Sunday, June 13, 2010

Gaza flotilla attack: there are shades of grey on both sides

If the Israelis should not have dropped the wrong kind of forces from helicopters, the protesters were surely wrong to have placed themselves in harm’s way in such large and disparate numbers.

The worldwide chorus of criticism over Israel’s seizure of the Gaza Freedom flotilla has become so deafening that there must be something to be said in Israel’s defence. Let’s try.

Mind you, launching special forces onto the decks of crowded vessels in darkness – and in international waters, too – those Israelis don’t make it easy, do they?

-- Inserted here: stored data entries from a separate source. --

Computed values

## tetragonal Ta₂Si in I4/mcm
HSE03 results
DOS within ~0.4 eV of EF: 0.459 states/eV per atom

## Na2Cu2BrClI2 in P3m1, 2 + 2 superlattice
r²SCAN results
orientationally averaged effective hole mass (harmonic average): 0.757 m₀

## tetragonal ordered InSe₀.₅S₀.₅ in P4/mmm, (1,1) superlattice
LDA (VWN) results
DOS within ~0.4 eV of EF: 0.443 states/eV per atom

## AlNbO4 in Fd-3m
HSE06 results
calculated bandgap energy: 6.14 eV

## hexagonal YAgSi in P6₃/mmc
LDA results
DOS within ~0.4 eV of EF: 0.422 states/eV per atom

## monoclinic KInSb in C2/m
sX-LDA results
calculated bandgap energy: 0.25 eV

## cubic Ni₈N in Fm3̄m
HSE06 results
remark: doubtful: it includes the strain energy of another functional's geometry
formation energy from the elements: 0.08 eV atom⁻¹

## rhombohedral CdZn₅Se₃S₃ in R3, (1,1) superlattice
PET-OMAD-S (machine-learned potential) results
bulk modulus K: 65 GPa

## rhombohedral HfTiFe₃As₂ in R3m, (1,1) superlattice
r²SCAN results
electron effective mass m*: 1.31 m₀

## tetragonal HfTiInGa in P4mm
MVS results
calculated bandgap energy: 0.00 eV

## monoclinic Ag₄Si₂TeSSe₄ in Cm, (1,1) superlattice
LDA results
atomic volume: 23.2 Å3/atom

## monoclinic BaCaSTe in P2₁/m
PET-OMAD-S (machine-learned potential) results
atomic volume: 31.2 Å3/atom

## hexagonal BaCuSb in P6₃/mmc
SOGGA results
atomic volume: 27.7 Å3/atom

## Ca2Ni3CuGe2 in P3m1
WC results
remark: doubtful: it includes the strain energy of another functional's geometry
formation energy from the elements: -0.43 eV atom⁻¹

## PdAg4 in Immm
PET-OMAD-S (machine-learned potential) results
formation energy from the elements: -0.03 eV atom⁻¹

## tetragonal ScAuCd in P4/mmm
OFR2 results
DOS within ~0.4 eV of EF: 0.499 states/eV per atom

SevenNet-l3i5 (machine-learned potential) gives U4N4I3Cl in I4mm a highest Gamma-point phonon wavenumber of the calculated cell of 572.9 cm⁻¹.
HSE predicts that the (010) facet of Hf3Lu4O12 in P-1, no. 2 (12.1 Å slab) has a computed bandgap of 5.27 eV.
GGA-PBEsol predicts that a neutral Ni vacancy (site 1 of 4) in ZrNi8Zn3 in P3m1 (36-atom cell, from the pure elements) has an E_f of 1.45 eV.
TASK predicts that Ca4GeTe5 in I4, no. 79 has a computed bandgap of 2.65 eV.
r²SCAN gives La4Cu2O in I4/mmm a cell parameter a of 4.992 angstrom and a unit cell dimension c of 14.36 angstrom.
HSE12s gives NiIr2O6 in P42/mnm, no. 136 a magnetization M of 0.22 μ_B/atom.
HISS gives an atomically thin sheet of Ga5In3Se4S4 in Pm, no. 6 (thickness of 2 layers) (remark: doubtful) a conduction band minimum below the vacuum level of 3.83 eV.
DSH gives a neutral oxygen vacancy (VO) (4-fold site) in HfLi2TeO6 in R3, no. 146 (70-atom supercell) a computed largest Eg near the Fermi energy of 4.941 eV and a computed energy gap between occupied and unoccupied states of 4.941 eV. As measured, undoped HfLi2TeO6 (R3) has a band gap of 3.98 eV (powder).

Simulation summary

bare Rh(111), surface Rh atom (bonded to 9 Rh, and to 2 C of the adsorbate; 0.1 Å above the adsorbate-free surface's top heavy atom; one of 2 alike) beside intact adsorbed pyridine, coverage 1.01 per nm² by RPBE ΔSCF on r2SCAN+rVV10 geometries (remark: its lab check passed, but had no case like this) -> Rh 3d5/2 core-electron binding energy (CEBE) from E$_{F}$ on a scale anchored to one measured line 307.11 eV, Rh 3d5/2 BE shift from the substrate signal -0.11 eV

Computed values

Fr2ZnTe2 (C2/c) by HISS => theoretical widest gap near the Fermi level 2.768 eV, theoretical gap between filled and empty levels 2.768 eV
MgMoN2 (P63/mmc), Cd substituting for Mg, 1 in 8 by GGA-PBEsol => theoretical widest gap near the Fermi level 0.693 eV, theoretical gap between filled and empty levels 0.693 eV
zinc-blende AlP, Te_Al defect, x_Te = 6.25% by mTASK (remark: doubtful: the moment doesn't fit the electron count, so bands are partly filled on this k-mesh) => theoretical widest gap near the Fermi level 0.980 eV, theoretical gap between filled and empty levels 0.000 eV [lab value: undoped AlP (zincblende, F-43m): band gap 2.43 eV (300 K, indirect)]
ZnCN2 (I-42d), Ga_Zn defect, substituted fraction x = 1/12 by DSH => theoretical widest gap near the Fermi level 2.989 eV, theoretical gap between filled and empty levels 2.491 eV, net spin moment of the cell 1 μB, largest spin moment on one atom 0.209 μB [lab value: undoped ZnCN2 (I-42d): band gap 4.32 eV (indirect gap)]
ilmenite-type ZnGeO3 (R-3), Co_Zn defect, x_Co = 25% by TASK (remark: doubtful) => theoretical widest gap near the Fermi level 1.526 eV
chalcopyrite CdSnP2 (I-42d) by HSE => theoretical widest gap near the Fermi level 1.170 eV, theoretical gap between filled and empty levels 1.170 eV [lab value: band gap 1.17 eV]
Sn2BiSb3Te8 (Cm), Sn_Te[0] defect (site 7 of 8), 42-site supercell by DD-RSH-CAM => theoretical widest gap near the Fermi level 0.315 eV
CdHg7S3Te5 (P1), V_S[0] defect (site 2 of 3), 32-site supercell by r²SCAN => theoretical widest gap near the Fermi level 0.603 eV, theoretical gap between filled and empty levels 0.603 eV
In2CrTeO8 (Cmmm), N substituting for O (next to 1 Cr), 1 in 16 by r²SCANh => theoretical widest gap near the Fermi level 1.651 eV, theoretical gap between filled and empty levels 1.651 eV, net spin moment of the cell 3 μB, largest spin moment on one atom 1.869 μB
K2TeSe3 (P21/c), Sb_Se defect (site 3 of 3), substituted fraction x = 1/12 by HSE => theoretical widest gap near the Fermi level 1.444 eV, net spin moment of the cell 1 μB, largest spin moment on one atom 0.182 μB
SrSnO3 (Imma) by PBE0 => theoretical widest gap near the Fermi level 4.250 eV, theoretical gap between filled and empty levels 4.250 eV [lab value: SrSnO3 (Pnma): band gap 4.1 eV]
ZnGa2S4 (P-42m), Au_Zn defect, substituted fraction x = 1/4 by WC (remark: doubtful: the moment doesn't fit the electron count, so bands are partly filled on this k-mesh) => theoretical widest gap near the Fermi level 1.507 eV, theoretical gap between filled and empty levels 0.000 eV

As the Israeli commentator Yossi Melman srote in Ha’aretz yesterday, don’t they remember anything from their own brilliant Zionist propaganda coups of the 1940s – sending crowded boats full of European Jewish refugees to break the Royal Navy’s blockade of British-mandated Palestine? The other side obviously remembered.

Does this sound familiar this week? The armed British assault on the SS Exodus in 1947 and its aftermath were such a “success” – ie a PR disaster for the Brits after three people on board died – that Leon Uris wrote the book Exodus about it and Otto Preminger made a movie out of it. For Exodus, substitute Mavi Marmara.

Needless to say, the French were unhelpful and the British left Palestine to its unhappily divided fate soon after. We still live with the consequences.

But, then as now, in such conflicts where ardent protagonists on both sides see everything in black and white, the sensible reaction is surely to start looking for shades of grey.

I happened to be reading John le Carre’s Islamist thriller A Most Wanted Man over the holiday weekend, and it was a subtle study of everyone’s ethical greys, right up to the last few pages when the author clearly decided to finish it quickly and go out for lunch.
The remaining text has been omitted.